Task prompt: Look through the entries below, please, and copy every line with the word "spin".

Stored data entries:
↓↓↓
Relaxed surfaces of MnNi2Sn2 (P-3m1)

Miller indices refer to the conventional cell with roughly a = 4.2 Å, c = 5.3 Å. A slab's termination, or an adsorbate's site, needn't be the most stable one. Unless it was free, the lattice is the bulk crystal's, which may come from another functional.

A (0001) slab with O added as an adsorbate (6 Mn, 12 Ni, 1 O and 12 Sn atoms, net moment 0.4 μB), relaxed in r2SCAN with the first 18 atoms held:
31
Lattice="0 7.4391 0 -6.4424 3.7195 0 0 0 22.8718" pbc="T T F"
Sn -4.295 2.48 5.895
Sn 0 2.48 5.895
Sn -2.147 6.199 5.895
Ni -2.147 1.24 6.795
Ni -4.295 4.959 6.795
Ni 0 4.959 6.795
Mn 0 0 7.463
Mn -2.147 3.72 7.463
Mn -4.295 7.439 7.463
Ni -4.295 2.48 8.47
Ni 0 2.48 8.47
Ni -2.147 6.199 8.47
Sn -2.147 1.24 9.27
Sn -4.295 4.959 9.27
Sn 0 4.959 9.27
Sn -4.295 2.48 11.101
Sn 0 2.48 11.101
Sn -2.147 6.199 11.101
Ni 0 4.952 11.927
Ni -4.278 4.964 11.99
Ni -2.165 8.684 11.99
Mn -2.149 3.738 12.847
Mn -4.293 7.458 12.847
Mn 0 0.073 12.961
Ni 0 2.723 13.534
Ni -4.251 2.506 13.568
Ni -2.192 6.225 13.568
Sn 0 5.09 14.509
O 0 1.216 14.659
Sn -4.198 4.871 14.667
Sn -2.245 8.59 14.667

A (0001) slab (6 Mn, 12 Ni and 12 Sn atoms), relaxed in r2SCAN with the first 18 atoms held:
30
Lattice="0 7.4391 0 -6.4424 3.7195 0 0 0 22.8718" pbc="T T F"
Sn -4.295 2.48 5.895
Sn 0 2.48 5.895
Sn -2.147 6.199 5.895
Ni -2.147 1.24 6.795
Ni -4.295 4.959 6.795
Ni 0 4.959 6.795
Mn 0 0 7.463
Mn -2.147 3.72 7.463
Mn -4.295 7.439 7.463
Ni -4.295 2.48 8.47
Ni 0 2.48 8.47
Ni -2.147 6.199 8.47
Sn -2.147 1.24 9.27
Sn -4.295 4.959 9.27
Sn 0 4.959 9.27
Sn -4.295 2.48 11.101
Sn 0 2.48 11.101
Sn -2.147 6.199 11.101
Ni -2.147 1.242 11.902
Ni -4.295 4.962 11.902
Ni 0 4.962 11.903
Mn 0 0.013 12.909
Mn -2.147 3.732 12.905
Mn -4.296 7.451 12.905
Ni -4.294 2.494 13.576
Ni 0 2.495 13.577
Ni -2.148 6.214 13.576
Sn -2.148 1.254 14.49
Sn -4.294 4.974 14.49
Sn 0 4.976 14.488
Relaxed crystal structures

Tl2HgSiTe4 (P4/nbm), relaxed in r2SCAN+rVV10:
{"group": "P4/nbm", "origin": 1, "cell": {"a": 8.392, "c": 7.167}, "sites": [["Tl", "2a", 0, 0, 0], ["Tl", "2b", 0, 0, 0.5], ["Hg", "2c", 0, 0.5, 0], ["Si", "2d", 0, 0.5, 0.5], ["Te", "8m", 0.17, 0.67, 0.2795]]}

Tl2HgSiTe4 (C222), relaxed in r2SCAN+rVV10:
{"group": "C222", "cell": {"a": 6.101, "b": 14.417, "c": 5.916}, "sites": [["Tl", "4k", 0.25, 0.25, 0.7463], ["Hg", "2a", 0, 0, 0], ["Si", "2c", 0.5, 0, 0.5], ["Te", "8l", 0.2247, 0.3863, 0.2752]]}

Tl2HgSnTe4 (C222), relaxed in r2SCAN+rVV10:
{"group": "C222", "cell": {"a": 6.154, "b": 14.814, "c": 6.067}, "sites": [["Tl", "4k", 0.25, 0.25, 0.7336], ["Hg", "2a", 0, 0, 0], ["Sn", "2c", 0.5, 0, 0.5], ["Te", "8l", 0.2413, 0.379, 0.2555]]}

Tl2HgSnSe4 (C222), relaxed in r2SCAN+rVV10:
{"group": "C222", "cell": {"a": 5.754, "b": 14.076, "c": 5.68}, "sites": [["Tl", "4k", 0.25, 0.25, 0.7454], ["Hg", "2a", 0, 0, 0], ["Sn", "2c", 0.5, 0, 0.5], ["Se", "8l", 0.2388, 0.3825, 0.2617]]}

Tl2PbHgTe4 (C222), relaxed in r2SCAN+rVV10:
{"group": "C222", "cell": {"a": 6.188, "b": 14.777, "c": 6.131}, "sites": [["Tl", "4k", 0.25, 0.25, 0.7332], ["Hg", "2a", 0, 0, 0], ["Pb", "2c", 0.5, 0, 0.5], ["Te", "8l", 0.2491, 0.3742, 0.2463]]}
↑↑↑
↓↓↓
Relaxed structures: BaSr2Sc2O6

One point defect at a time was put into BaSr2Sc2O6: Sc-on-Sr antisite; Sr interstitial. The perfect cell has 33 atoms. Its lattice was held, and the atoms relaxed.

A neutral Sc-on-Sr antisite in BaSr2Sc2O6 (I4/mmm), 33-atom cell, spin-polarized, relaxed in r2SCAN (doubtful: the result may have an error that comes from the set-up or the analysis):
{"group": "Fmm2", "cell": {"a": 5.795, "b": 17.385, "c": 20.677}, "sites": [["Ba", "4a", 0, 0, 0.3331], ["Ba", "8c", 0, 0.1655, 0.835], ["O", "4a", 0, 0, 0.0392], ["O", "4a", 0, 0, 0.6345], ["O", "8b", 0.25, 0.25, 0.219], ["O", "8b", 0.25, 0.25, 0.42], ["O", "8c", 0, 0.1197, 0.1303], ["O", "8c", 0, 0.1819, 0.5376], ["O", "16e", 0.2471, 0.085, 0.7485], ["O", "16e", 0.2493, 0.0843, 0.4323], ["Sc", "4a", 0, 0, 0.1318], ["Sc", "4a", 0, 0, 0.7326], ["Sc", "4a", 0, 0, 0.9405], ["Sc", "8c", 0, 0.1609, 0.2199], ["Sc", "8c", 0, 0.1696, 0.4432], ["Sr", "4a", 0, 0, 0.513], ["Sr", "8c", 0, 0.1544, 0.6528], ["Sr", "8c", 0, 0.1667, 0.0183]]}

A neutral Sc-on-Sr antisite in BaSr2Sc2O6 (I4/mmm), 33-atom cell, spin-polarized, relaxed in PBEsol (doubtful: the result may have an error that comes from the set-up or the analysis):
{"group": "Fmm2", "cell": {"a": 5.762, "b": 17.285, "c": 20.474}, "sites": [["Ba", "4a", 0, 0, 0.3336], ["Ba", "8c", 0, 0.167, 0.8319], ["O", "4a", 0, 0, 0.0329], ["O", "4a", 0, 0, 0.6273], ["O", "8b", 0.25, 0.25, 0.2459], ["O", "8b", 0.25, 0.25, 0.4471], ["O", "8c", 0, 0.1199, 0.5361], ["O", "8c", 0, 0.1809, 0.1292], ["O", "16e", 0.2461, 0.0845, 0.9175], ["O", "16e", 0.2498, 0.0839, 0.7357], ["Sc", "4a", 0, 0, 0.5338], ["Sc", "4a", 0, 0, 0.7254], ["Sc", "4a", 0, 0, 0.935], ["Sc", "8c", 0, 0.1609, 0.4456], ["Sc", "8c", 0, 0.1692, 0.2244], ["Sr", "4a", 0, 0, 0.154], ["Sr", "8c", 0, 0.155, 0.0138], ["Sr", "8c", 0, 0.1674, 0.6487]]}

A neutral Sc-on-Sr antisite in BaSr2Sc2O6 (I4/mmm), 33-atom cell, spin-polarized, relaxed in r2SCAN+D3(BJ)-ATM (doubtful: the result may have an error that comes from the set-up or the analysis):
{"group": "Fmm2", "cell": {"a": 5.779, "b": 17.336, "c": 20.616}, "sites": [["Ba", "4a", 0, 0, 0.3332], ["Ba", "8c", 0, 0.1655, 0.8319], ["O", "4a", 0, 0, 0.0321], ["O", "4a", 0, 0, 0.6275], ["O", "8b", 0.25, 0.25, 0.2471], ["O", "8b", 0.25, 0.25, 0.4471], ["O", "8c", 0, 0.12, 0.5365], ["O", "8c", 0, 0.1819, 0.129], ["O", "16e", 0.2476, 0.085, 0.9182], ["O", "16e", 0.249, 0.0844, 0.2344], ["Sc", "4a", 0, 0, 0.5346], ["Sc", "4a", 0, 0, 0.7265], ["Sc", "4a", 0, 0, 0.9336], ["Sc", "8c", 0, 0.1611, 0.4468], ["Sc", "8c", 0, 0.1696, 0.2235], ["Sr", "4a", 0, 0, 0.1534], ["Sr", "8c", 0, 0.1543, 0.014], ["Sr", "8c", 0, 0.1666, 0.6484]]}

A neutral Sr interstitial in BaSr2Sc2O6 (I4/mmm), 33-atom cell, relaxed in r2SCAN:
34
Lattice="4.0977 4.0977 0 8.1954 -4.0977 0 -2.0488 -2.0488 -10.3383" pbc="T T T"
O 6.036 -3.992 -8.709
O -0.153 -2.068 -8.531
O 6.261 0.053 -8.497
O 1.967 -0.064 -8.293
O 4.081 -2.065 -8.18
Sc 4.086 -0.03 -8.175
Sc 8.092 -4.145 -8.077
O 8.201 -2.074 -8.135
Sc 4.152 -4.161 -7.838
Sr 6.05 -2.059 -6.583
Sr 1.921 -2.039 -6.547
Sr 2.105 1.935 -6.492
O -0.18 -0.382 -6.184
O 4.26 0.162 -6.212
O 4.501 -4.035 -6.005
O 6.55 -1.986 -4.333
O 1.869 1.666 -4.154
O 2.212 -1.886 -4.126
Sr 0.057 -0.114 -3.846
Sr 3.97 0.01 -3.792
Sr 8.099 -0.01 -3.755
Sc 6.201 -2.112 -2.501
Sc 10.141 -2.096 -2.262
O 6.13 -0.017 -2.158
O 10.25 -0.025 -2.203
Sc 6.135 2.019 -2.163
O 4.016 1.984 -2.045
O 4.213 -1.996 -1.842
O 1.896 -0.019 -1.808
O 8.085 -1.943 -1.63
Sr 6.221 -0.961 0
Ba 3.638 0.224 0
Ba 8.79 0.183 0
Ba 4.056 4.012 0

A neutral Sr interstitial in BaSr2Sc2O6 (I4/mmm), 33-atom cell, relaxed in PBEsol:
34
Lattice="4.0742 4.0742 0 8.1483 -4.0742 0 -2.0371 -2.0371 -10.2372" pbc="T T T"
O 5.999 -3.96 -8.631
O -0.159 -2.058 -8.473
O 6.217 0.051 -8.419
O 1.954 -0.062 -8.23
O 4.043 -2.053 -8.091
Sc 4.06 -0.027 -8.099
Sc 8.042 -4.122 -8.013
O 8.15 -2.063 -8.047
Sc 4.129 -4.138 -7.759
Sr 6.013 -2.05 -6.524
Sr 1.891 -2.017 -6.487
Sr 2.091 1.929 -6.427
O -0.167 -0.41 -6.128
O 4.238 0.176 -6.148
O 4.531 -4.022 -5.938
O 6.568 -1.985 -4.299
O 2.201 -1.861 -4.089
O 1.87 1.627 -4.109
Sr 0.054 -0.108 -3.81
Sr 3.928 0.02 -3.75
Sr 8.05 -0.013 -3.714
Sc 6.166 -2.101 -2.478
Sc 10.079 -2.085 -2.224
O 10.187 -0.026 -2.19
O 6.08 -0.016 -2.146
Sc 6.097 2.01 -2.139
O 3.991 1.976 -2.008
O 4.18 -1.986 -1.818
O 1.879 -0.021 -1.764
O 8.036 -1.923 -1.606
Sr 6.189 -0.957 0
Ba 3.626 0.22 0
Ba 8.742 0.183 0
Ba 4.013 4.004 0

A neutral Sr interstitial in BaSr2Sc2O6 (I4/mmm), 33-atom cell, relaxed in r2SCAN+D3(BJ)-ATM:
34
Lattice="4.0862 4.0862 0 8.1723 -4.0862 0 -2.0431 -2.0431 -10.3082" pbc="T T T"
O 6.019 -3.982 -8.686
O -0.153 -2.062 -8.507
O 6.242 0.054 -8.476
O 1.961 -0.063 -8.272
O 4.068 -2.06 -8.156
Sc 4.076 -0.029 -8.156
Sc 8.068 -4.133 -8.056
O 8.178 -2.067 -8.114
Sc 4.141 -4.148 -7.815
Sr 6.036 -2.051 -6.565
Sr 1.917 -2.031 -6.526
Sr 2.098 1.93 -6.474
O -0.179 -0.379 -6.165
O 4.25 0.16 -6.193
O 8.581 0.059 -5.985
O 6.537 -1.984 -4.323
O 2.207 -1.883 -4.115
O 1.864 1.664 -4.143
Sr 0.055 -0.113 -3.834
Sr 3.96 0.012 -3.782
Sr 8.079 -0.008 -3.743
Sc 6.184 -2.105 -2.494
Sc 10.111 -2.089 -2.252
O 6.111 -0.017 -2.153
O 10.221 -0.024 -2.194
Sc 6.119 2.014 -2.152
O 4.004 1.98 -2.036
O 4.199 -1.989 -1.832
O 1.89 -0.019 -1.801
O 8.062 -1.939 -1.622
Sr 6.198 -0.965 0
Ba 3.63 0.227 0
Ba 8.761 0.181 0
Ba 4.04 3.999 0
↑↑↑
↓↓↓
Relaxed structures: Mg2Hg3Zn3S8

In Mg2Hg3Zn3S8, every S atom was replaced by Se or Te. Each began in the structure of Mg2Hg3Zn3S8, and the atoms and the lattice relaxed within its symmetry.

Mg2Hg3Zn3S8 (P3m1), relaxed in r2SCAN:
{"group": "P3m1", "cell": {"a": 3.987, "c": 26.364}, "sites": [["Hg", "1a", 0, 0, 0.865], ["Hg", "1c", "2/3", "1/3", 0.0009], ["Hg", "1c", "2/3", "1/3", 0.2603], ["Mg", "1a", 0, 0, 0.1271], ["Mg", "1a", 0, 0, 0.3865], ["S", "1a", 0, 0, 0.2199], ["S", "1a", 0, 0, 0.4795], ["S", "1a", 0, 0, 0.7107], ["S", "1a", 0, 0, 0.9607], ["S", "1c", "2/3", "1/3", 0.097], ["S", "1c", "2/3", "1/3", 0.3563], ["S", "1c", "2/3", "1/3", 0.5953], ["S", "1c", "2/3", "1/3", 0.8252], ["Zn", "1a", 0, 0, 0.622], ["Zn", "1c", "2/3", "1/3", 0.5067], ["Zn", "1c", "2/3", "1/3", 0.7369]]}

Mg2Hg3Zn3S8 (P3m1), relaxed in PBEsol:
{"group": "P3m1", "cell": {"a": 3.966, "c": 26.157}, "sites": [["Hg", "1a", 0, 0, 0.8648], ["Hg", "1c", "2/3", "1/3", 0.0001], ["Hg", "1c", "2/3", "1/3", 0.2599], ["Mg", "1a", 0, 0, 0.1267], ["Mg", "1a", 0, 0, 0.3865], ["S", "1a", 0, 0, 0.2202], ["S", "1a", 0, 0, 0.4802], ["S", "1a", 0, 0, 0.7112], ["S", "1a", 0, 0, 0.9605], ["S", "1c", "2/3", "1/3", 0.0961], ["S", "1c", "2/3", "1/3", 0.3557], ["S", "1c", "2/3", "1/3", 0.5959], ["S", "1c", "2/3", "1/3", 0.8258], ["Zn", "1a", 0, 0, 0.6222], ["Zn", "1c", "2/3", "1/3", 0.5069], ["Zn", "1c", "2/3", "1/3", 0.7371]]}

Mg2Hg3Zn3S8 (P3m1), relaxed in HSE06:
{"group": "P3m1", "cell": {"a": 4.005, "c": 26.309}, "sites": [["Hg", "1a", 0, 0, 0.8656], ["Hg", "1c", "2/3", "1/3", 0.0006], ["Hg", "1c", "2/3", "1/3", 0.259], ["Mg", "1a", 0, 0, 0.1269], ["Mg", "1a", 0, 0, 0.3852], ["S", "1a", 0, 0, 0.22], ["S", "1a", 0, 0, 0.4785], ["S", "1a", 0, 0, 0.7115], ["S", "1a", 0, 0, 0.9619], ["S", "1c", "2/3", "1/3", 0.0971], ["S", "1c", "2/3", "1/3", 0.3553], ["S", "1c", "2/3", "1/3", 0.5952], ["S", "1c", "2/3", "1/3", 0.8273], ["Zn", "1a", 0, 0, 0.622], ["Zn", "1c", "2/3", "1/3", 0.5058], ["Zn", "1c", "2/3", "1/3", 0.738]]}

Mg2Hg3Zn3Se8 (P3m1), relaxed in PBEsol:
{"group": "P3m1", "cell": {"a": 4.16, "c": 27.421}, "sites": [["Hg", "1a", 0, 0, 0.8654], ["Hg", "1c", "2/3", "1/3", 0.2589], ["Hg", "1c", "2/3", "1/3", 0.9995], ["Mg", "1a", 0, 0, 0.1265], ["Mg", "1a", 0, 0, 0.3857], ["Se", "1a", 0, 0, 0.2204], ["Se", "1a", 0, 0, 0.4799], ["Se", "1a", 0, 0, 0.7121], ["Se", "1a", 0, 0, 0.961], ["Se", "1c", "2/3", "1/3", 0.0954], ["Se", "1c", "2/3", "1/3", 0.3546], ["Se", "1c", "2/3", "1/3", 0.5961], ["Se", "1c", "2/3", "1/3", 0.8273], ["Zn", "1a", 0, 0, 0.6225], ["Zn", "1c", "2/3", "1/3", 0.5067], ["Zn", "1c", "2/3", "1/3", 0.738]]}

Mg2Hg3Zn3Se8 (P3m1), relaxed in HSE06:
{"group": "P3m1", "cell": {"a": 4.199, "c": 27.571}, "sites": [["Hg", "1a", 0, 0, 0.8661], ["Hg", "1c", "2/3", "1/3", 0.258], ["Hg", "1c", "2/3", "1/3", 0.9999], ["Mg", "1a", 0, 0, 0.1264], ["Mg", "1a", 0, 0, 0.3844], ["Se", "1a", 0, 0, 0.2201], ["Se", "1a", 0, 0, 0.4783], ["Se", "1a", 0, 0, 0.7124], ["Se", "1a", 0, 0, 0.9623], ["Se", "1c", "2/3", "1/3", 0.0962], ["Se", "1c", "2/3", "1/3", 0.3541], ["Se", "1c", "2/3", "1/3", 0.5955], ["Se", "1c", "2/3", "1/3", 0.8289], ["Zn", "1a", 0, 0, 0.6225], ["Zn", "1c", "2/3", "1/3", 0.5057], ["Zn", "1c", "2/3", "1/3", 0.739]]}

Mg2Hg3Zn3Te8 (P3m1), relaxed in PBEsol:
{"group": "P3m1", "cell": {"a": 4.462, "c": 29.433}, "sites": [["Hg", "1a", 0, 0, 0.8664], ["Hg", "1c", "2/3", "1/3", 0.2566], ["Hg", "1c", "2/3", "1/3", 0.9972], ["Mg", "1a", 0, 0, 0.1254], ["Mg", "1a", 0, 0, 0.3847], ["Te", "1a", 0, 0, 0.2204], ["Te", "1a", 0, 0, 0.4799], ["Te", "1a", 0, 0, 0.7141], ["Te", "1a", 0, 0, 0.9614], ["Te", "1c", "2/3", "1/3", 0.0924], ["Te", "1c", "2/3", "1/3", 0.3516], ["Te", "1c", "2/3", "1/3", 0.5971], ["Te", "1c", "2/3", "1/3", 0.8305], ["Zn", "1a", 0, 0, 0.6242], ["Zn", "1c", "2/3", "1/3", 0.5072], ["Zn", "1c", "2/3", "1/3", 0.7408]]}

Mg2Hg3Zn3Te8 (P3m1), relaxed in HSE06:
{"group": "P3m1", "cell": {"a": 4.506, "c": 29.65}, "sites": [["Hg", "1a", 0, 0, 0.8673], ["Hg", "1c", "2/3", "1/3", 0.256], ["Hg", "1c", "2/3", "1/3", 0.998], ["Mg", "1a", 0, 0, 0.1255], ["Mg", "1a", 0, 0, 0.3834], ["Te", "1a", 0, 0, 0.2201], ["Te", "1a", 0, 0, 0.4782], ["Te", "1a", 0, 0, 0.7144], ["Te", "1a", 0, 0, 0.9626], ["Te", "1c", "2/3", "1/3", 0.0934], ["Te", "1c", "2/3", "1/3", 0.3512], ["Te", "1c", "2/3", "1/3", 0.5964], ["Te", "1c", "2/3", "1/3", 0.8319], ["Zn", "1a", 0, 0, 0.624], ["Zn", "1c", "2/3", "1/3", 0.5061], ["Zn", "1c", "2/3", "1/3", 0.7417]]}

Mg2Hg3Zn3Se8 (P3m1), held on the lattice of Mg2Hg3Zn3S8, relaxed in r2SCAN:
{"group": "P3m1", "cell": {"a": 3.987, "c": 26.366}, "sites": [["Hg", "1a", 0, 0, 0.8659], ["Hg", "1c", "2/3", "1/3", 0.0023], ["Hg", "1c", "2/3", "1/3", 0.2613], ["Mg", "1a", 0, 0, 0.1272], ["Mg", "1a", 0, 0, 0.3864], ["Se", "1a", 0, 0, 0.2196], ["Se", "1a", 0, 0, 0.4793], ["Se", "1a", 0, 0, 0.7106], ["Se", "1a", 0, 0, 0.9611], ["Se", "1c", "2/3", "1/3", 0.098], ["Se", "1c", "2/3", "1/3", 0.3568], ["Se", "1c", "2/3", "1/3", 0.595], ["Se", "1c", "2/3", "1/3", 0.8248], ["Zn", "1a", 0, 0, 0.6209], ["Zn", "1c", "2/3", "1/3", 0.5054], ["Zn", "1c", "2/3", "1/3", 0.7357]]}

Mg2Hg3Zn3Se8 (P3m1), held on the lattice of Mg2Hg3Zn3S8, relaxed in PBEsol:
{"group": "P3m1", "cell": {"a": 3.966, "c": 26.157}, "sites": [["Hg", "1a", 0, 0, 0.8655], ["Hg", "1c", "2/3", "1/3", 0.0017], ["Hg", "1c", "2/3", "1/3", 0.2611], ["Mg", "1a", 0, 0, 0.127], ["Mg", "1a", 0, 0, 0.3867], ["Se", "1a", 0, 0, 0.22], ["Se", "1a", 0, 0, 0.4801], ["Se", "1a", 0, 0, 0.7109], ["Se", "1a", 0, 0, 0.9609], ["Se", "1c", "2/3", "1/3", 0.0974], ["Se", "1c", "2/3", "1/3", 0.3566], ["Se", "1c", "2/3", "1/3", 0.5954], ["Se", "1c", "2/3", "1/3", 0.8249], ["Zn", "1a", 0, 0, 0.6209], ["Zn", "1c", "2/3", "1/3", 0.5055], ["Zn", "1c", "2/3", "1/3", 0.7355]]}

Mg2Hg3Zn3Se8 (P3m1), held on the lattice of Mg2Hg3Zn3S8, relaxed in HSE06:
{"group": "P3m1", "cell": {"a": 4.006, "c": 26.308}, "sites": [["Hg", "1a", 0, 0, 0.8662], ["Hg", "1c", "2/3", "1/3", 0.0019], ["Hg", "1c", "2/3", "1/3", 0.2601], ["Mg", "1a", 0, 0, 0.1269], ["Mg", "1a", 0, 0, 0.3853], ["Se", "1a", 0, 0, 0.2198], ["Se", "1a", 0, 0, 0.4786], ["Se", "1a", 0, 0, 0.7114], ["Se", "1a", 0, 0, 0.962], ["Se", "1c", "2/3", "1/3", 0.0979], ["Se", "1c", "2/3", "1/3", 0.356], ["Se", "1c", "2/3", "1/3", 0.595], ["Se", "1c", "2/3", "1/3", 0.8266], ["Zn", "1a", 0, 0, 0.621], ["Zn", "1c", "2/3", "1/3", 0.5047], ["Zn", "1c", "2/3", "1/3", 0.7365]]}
↑↑↑
Result of this exercise:
A neutral Sc-on-Sr antisite in BaSr2Sc2O6 (I4/mmm), 33-atom cell, spin-polarized, relaxed in r2SCAN (doubtful: the result may have an error that comes from the set-up or the analysis):
A neutral Sc-on-Sr antisite in BaSr2Sc2O6 (I4/mmm), 33-atom cell, spin-polarized, relaxed in PBEsol (doubtful: the result may have an error that comes from the set-up or the analysis):
A neutral Sc-on-Sr antisite in BaSr2Sc2O6 (I4/mmm), 33-atom cell, spin-polarized, relaxed in r2SCAN+D3(BJ)-ATM (doubtful: the result may have an error that comes from the set-up or the analysis):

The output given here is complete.